Every line holding the word "GaSe" should be copied from the material.

⟨

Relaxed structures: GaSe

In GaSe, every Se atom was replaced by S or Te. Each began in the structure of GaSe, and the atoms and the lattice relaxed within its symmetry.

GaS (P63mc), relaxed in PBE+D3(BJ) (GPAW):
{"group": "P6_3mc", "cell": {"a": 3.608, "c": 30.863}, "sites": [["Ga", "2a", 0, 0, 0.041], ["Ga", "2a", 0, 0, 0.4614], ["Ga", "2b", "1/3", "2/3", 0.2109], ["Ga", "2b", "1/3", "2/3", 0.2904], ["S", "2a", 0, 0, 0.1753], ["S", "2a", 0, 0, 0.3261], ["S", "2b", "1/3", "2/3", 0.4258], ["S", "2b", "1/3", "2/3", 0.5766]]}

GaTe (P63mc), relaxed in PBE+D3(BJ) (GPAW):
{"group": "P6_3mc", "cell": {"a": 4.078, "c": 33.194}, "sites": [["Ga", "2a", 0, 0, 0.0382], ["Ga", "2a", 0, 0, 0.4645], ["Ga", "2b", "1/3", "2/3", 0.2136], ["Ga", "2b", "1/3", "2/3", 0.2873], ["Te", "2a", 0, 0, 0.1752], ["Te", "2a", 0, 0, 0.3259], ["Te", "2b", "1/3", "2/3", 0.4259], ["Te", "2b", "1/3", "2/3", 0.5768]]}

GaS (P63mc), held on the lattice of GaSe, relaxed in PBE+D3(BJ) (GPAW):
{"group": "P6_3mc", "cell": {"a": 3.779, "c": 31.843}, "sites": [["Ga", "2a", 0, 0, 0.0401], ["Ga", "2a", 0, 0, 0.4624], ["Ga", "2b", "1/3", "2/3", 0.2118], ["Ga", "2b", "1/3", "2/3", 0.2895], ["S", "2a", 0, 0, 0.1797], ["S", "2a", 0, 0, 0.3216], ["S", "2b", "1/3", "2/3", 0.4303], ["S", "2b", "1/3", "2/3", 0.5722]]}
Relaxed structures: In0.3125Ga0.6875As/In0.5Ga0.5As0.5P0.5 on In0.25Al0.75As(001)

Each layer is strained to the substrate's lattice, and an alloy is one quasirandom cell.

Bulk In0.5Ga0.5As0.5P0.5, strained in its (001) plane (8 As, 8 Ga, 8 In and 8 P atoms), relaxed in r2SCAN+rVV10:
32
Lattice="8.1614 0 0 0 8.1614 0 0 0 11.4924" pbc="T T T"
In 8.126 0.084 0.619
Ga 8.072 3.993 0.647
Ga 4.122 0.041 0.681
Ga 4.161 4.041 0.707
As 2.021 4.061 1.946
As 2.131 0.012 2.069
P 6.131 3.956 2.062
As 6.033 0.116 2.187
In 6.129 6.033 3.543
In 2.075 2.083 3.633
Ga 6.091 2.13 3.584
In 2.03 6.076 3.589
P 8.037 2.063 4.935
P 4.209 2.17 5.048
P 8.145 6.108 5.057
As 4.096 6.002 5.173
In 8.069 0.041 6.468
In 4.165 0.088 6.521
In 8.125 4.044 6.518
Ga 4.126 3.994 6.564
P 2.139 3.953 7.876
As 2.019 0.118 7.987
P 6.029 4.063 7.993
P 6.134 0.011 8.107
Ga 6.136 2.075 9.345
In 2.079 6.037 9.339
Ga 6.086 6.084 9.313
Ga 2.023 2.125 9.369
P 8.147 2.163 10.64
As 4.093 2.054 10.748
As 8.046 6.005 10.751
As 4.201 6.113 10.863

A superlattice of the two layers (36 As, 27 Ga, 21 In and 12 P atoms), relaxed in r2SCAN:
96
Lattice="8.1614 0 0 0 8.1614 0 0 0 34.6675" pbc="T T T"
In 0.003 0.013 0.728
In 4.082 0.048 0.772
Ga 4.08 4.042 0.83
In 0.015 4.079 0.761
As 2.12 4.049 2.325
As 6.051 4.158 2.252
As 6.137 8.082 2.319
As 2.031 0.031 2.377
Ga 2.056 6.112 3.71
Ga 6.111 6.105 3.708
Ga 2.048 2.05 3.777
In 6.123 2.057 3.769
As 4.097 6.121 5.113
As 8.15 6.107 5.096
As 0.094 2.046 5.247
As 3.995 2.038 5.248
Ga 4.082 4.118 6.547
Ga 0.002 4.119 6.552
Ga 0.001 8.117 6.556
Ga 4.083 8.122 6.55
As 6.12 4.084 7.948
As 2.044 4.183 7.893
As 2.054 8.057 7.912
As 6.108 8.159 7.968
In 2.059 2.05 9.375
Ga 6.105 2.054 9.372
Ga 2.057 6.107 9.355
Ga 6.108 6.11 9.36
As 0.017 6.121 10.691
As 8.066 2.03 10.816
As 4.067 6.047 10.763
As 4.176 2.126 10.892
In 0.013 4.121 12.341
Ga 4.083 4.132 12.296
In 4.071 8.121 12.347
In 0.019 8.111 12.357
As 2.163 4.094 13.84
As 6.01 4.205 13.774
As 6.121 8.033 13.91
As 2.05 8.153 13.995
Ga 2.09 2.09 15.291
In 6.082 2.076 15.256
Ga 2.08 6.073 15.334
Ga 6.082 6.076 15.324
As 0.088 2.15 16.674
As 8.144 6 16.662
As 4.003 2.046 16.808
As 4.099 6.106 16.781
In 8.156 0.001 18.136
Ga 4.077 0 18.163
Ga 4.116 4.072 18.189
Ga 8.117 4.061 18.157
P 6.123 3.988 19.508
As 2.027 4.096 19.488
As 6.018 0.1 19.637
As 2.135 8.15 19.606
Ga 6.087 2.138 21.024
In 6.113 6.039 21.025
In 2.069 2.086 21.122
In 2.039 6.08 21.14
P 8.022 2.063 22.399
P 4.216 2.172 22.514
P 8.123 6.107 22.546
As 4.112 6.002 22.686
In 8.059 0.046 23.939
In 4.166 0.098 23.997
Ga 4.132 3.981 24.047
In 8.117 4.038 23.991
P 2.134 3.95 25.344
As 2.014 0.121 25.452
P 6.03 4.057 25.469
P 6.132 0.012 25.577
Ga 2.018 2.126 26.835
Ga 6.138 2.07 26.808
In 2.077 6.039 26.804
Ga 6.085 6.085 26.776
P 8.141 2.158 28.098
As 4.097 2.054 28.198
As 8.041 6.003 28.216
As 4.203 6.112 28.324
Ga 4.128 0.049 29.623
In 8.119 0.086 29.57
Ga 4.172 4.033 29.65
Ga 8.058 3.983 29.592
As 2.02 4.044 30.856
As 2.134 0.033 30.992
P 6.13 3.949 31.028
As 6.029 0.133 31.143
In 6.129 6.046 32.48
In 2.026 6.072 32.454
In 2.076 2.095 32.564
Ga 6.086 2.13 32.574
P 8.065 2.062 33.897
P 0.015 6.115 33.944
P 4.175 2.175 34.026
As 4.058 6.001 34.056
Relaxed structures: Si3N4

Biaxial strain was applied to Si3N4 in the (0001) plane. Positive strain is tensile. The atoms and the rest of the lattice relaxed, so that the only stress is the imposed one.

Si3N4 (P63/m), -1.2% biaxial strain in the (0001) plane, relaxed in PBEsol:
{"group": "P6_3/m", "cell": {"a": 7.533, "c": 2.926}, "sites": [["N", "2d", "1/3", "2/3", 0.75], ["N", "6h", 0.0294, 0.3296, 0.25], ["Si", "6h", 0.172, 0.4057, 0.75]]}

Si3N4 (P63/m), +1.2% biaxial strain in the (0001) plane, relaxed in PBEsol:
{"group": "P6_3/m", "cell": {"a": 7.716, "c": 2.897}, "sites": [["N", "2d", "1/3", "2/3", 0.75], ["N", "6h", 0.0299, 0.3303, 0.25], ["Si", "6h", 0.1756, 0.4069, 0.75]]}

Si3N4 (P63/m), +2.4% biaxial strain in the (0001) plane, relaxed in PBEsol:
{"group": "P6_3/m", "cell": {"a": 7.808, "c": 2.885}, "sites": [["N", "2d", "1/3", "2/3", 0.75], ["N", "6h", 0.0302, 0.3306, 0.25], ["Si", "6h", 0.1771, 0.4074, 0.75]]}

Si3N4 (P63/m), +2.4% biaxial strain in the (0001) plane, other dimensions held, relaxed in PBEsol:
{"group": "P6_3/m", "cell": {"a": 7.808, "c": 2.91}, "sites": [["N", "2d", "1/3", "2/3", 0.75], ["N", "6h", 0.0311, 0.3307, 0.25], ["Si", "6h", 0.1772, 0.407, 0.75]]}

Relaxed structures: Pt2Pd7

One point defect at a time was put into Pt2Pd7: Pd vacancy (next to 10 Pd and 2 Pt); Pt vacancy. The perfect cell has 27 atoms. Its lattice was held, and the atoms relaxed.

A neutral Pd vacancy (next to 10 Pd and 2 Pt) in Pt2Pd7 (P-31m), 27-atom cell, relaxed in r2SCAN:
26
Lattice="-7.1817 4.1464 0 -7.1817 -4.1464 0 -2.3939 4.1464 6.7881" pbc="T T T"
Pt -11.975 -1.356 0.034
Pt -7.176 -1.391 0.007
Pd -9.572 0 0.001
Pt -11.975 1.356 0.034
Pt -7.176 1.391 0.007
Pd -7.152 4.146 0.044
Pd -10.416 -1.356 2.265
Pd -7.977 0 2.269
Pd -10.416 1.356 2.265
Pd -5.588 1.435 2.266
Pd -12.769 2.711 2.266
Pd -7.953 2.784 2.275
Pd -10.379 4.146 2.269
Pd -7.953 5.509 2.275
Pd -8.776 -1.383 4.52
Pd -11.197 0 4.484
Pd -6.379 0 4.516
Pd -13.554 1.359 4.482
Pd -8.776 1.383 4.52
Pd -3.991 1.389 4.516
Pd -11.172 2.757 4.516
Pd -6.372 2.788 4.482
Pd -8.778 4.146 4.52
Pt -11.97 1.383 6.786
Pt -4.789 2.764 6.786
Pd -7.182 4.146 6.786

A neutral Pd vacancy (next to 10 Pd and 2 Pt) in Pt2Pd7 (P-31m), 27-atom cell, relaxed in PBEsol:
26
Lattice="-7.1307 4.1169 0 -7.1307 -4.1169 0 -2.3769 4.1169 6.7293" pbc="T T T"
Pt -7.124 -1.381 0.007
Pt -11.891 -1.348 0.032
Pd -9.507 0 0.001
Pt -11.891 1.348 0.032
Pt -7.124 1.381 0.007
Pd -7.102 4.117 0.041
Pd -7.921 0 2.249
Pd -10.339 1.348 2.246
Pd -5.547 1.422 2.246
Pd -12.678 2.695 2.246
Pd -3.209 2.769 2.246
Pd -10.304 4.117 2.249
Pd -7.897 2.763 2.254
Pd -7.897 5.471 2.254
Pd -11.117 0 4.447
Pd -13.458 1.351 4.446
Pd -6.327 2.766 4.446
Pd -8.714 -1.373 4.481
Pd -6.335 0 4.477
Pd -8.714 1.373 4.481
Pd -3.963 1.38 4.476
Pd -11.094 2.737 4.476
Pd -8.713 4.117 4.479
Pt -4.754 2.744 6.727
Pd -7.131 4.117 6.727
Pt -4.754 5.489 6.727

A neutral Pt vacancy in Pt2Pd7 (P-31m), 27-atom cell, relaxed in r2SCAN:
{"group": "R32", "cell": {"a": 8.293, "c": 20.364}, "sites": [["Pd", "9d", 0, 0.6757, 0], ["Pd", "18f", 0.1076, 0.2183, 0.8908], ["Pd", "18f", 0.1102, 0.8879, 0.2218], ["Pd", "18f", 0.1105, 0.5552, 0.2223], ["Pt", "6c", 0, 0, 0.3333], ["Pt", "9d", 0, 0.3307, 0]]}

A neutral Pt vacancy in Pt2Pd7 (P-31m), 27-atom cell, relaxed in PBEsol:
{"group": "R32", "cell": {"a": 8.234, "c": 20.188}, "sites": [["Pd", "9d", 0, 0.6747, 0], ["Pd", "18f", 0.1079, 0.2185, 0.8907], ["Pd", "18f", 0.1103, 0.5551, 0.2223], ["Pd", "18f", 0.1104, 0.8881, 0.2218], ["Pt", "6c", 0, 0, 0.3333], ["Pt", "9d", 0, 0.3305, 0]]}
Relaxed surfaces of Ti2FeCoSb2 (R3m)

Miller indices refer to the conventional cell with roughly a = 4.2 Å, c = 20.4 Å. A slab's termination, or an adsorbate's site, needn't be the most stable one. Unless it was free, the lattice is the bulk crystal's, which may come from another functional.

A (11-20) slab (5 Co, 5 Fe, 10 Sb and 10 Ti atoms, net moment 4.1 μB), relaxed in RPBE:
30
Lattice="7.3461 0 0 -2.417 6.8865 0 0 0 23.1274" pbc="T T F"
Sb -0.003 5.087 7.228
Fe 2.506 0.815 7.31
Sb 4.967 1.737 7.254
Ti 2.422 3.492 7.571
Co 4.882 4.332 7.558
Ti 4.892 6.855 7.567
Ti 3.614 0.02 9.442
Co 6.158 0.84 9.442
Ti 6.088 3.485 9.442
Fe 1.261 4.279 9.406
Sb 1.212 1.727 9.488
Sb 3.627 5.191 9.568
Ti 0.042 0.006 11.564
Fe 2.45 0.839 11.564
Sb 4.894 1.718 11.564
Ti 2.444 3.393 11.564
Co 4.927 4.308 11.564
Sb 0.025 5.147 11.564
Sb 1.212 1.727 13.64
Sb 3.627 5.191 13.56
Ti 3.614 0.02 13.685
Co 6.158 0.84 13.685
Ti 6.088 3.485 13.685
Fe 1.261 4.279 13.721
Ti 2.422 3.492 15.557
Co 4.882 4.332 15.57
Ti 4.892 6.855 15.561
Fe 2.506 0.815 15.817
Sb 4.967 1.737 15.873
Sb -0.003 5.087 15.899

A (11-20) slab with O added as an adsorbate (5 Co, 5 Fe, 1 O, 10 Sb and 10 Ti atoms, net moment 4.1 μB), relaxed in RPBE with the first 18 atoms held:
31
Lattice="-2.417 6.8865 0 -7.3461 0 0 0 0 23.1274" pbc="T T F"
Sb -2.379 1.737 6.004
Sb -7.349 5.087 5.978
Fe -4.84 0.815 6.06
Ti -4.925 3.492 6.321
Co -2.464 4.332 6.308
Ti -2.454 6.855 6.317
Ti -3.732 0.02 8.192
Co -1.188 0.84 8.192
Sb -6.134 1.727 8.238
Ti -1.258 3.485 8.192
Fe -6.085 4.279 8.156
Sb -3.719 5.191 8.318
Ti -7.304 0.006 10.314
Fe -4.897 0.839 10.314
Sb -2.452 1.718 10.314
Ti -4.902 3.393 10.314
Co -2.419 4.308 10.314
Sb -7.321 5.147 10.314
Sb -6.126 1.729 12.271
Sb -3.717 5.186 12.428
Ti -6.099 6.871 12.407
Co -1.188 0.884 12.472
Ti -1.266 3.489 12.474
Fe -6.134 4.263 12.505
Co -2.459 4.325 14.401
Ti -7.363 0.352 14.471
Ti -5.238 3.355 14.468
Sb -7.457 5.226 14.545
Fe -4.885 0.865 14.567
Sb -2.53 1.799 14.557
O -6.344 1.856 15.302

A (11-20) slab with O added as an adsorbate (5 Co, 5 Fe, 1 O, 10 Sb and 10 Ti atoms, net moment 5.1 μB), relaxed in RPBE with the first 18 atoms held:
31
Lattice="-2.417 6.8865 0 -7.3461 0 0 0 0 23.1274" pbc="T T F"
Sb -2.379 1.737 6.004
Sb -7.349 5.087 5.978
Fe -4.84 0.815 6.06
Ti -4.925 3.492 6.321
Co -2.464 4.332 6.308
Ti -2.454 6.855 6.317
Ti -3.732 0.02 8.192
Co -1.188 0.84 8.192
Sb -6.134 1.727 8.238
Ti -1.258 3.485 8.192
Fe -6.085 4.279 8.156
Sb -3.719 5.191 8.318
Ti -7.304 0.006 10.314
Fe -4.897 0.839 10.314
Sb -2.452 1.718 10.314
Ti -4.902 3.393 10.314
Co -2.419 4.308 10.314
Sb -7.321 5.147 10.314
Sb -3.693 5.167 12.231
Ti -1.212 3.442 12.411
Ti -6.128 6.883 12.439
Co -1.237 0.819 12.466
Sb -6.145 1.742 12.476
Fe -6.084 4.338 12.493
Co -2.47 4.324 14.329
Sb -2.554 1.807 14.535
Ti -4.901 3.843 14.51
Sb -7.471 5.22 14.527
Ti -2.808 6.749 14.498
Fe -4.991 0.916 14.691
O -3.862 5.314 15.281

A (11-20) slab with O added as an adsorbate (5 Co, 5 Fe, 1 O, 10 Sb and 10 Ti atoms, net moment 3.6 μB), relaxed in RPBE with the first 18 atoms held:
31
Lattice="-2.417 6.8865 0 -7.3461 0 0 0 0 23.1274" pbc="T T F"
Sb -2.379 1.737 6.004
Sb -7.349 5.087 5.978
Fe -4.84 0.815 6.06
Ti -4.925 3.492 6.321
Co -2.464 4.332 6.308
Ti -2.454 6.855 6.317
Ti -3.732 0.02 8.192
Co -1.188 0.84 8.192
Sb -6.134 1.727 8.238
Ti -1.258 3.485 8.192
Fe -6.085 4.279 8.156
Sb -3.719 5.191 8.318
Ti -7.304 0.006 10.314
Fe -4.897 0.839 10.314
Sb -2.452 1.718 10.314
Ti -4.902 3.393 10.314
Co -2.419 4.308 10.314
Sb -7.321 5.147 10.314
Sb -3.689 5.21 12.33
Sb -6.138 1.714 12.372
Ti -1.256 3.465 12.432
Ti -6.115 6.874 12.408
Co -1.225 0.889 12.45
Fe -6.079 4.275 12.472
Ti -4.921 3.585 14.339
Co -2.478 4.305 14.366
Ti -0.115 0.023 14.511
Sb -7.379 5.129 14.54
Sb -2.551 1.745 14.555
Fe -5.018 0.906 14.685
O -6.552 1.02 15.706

⟩

** WRITTEN ANSWER **
Relaxed structures: GaSe
In GaSe, every Se atom was replaced by S or Te. Each began in the structure of GaSe, and the atoms and the lattice relaxed within its symmetry.
GaS (P63mc), held on the lattice of GaSe, relaxed in PBE+D3(BJ) (GPAW):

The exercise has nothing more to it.